◆ **What the task requires**
Copy each line containing the word "formation" from the records that follow, please.

Material for this exercise Start Marker

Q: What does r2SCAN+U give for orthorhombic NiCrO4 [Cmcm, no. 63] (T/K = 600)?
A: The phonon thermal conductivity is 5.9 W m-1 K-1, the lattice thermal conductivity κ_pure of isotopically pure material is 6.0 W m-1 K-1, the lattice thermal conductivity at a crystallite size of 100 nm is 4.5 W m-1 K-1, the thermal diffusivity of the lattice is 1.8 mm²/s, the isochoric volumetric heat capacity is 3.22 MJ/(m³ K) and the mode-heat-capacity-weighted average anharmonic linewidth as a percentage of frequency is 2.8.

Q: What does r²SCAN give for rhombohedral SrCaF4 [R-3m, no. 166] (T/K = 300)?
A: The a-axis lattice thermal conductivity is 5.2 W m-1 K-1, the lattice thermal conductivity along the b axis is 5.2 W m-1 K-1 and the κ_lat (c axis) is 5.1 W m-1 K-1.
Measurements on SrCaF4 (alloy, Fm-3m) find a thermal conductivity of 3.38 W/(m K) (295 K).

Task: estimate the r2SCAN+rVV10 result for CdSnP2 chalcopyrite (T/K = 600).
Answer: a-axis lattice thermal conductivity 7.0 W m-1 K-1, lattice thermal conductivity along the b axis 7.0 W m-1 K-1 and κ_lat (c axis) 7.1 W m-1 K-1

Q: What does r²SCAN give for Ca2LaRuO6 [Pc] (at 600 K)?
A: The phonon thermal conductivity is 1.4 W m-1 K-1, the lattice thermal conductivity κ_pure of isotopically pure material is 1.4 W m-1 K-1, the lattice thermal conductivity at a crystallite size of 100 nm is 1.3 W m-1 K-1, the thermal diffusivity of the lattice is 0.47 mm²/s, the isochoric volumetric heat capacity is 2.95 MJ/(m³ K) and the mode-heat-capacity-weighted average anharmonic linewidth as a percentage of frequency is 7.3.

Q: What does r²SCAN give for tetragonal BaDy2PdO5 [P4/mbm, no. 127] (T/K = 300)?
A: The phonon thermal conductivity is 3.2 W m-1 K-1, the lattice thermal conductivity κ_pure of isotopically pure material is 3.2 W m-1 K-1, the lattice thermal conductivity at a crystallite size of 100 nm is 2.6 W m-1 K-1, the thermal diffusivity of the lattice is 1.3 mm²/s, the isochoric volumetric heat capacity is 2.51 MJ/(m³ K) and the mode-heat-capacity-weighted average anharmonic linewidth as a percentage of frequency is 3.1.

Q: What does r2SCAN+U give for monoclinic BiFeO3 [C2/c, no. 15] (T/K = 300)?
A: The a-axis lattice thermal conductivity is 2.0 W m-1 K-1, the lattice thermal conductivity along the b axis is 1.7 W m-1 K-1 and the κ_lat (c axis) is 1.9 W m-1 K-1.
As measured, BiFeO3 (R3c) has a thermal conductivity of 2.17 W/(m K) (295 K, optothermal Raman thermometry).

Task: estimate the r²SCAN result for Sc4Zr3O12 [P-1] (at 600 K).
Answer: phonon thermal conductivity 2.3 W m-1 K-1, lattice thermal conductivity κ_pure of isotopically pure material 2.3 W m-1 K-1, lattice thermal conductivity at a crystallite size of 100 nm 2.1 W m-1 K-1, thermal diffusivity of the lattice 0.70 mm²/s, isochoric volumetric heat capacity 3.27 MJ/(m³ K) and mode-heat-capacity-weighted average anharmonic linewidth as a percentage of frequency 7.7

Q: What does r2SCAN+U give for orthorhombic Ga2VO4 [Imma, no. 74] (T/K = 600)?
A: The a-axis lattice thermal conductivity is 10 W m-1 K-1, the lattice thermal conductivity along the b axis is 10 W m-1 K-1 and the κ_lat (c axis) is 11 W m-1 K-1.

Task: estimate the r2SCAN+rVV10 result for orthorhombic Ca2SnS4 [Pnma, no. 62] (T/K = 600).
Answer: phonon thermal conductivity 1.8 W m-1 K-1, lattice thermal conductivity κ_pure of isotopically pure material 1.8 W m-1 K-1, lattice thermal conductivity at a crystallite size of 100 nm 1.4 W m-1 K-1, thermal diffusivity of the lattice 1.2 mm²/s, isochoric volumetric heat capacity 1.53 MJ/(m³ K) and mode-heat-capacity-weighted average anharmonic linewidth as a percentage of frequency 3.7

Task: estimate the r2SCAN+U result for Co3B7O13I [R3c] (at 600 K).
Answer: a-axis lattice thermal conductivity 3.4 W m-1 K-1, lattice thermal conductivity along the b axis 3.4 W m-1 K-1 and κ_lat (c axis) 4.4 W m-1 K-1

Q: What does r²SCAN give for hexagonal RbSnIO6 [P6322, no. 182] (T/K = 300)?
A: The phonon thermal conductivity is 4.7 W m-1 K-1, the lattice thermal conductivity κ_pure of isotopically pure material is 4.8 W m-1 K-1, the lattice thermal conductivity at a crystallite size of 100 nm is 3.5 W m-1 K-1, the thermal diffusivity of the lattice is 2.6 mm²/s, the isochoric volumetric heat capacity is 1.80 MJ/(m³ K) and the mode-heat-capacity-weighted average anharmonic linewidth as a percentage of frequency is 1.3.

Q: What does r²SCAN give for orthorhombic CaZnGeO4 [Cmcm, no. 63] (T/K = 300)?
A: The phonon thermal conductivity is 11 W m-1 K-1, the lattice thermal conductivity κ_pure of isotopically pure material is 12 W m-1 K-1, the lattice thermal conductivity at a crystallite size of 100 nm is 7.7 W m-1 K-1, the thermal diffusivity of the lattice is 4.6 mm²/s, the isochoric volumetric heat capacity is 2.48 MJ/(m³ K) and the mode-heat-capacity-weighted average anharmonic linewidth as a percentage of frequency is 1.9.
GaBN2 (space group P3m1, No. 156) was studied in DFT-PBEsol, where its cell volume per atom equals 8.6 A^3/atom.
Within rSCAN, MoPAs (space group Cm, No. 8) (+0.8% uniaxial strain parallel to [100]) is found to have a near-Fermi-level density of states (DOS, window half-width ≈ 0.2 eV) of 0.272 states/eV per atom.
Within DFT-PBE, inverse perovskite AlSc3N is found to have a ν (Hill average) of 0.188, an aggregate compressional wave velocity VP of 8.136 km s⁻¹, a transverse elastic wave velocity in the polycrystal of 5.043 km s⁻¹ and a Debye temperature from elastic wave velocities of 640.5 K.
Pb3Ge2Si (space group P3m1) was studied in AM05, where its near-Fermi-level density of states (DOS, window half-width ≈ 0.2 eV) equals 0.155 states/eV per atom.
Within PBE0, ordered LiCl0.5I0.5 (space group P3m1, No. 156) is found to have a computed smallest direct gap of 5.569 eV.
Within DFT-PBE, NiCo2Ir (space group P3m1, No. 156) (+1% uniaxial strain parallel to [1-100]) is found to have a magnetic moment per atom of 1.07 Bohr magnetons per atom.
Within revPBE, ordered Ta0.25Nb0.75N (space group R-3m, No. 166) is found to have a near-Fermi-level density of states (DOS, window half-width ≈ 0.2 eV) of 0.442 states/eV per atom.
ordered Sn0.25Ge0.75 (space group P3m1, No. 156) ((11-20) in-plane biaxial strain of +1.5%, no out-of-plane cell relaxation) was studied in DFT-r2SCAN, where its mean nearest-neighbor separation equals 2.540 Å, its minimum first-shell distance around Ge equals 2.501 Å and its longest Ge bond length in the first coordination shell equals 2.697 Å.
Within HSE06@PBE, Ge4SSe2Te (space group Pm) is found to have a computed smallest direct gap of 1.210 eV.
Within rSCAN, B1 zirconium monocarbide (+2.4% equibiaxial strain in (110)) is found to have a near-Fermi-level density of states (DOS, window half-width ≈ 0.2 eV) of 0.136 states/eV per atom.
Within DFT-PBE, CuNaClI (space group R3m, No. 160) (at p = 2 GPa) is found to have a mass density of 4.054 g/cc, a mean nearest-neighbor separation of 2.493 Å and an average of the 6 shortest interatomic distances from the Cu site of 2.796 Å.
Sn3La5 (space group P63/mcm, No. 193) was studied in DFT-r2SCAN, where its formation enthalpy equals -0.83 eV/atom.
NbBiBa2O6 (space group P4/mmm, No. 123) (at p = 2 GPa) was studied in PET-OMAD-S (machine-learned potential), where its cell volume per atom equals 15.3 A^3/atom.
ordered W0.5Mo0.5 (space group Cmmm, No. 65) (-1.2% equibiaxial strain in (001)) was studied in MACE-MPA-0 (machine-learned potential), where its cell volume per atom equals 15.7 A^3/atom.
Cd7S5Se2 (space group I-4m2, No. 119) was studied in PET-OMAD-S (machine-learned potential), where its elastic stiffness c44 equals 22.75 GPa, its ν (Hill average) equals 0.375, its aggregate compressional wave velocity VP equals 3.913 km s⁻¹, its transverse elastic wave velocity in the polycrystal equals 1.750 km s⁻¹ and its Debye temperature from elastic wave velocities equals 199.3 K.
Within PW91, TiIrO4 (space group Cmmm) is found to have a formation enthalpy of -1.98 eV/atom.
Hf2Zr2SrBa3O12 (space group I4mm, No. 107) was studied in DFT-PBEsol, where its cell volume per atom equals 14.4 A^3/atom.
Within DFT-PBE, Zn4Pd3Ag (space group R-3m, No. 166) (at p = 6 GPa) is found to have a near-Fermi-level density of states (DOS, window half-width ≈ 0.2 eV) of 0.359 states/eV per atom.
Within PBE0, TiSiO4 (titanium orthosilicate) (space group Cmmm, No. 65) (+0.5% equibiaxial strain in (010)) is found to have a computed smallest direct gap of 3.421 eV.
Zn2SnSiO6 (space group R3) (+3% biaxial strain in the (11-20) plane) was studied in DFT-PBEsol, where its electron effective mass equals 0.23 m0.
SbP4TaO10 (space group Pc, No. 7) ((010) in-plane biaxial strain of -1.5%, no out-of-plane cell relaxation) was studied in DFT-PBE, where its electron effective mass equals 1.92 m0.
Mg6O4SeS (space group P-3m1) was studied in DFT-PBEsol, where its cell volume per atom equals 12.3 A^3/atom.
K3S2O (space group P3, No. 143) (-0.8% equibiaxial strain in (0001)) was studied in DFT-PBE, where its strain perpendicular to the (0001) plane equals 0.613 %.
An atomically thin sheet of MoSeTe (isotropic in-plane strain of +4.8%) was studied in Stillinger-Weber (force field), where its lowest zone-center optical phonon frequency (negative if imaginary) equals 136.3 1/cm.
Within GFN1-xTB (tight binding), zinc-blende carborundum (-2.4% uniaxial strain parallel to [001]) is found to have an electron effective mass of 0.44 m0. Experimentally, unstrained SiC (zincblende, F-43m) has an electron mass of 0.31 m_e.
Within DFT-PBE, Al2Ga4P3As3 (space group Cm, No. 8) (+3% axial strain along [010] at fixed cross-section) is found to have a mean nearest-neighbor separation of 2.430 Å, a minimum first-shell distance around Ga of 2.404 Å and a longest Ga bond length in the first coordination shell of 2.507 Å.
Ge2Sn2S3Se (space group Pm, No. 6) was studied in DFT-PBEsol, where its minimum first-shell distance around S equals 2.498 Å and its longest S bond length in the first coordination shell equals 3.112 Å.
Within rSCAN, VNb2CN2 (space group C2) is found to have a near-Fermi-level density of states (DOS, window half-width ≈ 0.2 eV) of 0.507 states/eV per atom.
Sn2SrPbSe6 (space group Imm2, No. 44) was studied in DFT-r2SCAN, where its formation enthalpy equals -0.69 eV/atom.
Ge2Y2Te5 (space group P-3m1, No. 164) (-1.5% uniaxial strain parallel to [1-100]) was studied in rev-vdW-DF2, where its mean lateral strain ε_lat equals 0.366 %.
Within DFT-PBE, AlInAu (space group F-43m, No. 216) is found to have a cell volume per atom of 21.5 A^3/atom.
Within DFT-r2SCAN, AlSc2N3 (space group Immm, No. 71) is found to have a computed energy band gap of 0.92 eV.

Material for this exercise End Marker
Material for this exercise Start Marker

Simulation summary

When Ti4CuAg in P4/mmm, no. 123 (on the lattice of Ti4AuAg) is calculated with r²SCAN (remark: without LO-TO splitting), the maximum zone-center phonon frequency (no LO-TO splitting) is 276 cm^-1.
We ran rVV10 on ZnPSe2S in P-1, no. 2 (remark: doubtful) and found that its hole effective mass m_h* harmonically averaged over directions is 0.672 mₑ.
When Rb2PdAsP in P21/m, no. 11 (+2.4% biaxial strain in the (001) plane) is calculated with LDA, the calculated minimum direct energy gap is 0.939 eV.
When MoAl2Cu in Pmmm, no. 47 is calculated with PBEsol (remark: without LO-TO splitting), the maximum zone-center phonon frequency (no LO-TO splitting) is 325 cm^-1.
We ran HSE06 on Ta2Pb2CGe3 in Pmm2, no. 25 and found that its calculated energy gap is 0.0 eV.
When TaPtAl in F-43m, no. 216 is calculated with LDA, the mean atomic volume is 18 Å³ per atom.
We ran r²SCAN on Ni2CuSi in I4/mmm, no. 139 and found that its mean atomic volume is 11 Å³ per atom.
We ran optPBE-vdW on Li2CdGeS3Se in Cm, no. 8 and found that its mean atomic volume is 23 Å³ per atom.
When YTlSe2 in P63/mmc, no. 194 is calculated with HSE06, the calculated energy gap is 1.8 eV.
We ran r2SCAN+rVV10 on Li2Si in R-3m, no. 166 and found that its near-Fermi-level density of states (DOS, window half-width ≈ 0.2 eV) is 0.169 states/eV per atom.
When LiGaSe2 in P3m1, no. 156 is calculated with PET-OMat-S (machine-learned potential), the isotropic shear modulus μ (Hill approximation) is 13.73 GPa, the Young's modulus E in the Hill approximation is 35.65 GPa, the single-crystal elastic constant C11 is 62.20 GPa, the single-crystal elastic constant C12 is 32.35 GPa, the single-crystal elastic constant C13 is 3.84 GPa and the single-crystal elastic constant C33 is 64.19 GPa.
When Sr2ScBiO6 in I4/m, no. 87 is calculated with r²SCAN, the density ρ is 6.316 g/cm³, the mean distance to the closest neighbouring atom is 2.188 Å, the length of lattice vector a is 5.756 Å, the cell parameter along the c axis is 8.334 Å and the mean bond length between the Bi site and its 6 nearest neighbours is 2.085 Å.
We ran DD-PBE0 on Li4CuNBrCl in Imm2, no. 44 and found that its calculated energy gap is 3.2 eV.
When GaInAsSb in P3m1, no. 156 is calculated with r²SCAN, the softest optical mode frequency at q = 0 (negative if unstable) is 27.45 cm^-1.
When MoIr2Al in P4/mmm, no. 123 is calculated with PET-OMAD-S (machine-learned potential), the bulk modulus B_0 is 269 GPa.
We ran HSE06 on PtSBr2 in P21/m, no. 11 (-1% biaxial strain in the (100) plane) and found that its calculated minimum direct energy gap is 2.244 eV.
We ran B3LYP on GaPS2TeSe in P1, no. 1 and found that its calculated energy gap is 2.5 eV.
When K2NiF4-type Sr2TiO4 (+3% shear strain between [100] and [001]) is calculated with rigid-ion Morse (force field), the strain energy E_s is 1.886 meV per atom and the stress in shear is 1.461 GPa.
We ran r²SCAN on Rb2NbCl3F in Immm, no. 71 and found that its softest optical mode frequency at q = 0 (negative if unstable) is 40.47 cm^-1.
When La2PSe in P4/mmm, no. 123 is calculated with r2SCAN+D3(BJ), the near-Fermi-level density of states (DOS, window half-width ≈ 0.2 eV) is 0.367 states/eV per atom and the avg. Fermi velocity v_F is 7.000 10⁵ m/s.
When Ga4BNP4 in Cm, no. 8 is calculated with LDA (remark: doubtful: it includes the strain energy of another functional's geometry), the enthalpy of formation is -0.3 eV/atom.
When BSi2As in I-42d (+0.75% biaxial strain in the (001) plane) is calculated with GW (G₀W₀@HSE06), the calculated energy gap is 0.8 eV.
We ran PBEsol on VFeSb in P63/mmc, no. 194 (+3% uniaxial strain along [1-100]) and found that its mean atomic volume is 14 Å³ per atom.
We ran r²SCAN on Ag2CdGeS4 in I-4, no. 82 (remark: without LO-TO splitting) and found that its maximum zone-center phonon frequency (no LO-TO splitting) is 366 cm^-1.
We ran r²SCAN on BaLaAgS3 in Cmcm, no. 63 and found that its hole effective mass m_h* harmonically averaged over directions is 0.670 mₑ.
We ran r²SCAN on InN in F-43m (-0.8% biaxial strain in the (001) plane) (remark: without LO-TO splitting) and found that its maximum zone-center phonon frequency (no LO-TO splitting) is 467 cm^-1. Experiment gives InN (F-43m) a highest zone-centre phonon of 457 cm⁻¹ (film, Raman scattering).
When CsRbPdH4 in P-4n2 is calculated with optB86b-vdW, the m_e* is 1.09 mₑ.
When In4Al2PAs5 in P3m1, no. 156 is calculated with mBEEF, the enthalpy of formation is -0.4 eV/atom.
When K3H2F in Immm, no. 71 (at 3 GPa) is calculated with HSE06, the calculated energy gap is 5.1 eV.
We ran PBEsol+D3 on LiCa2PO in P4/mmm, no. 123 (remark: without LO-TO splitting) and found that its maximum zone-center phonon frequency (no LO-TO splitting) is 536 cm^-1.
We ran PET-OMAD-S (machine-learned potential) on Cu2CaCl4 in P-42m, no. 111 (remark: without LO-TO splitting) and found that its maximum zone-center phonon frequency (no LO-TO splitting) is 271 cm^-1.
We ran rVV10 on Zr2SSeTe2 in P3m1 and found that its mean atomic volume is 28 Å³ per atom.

Material for this exercise End Marker

◆ **Task result**
Sn3La5 (space group P63/mcm, No. 193) was studied in DFT-r2SCAN, where its formation enthalpy equals -0.83 eV/atom.
Within PW91, TiIrO4 (space group Cmmm) is found to have a formation enthalpy of -1.98 eV/atom.
Sn2SrPbSe6 (space group Imm2, No. 44) was studied in DFT-r2SCAN, where its formation enthalpy equals -0.69 eV/atom.
When Ga4BNP4 in Cm, no. 8 is calculated with LDA (remark: doubtful: it includes the strain energy of another functional's geometry), the enthalpy of formation is -0.3 eV/atom.
When In4Al2PAs5 in P3m1, no. 156 is calculated with mBEEF, the enthalpy of formation is -0.4 eV/atom.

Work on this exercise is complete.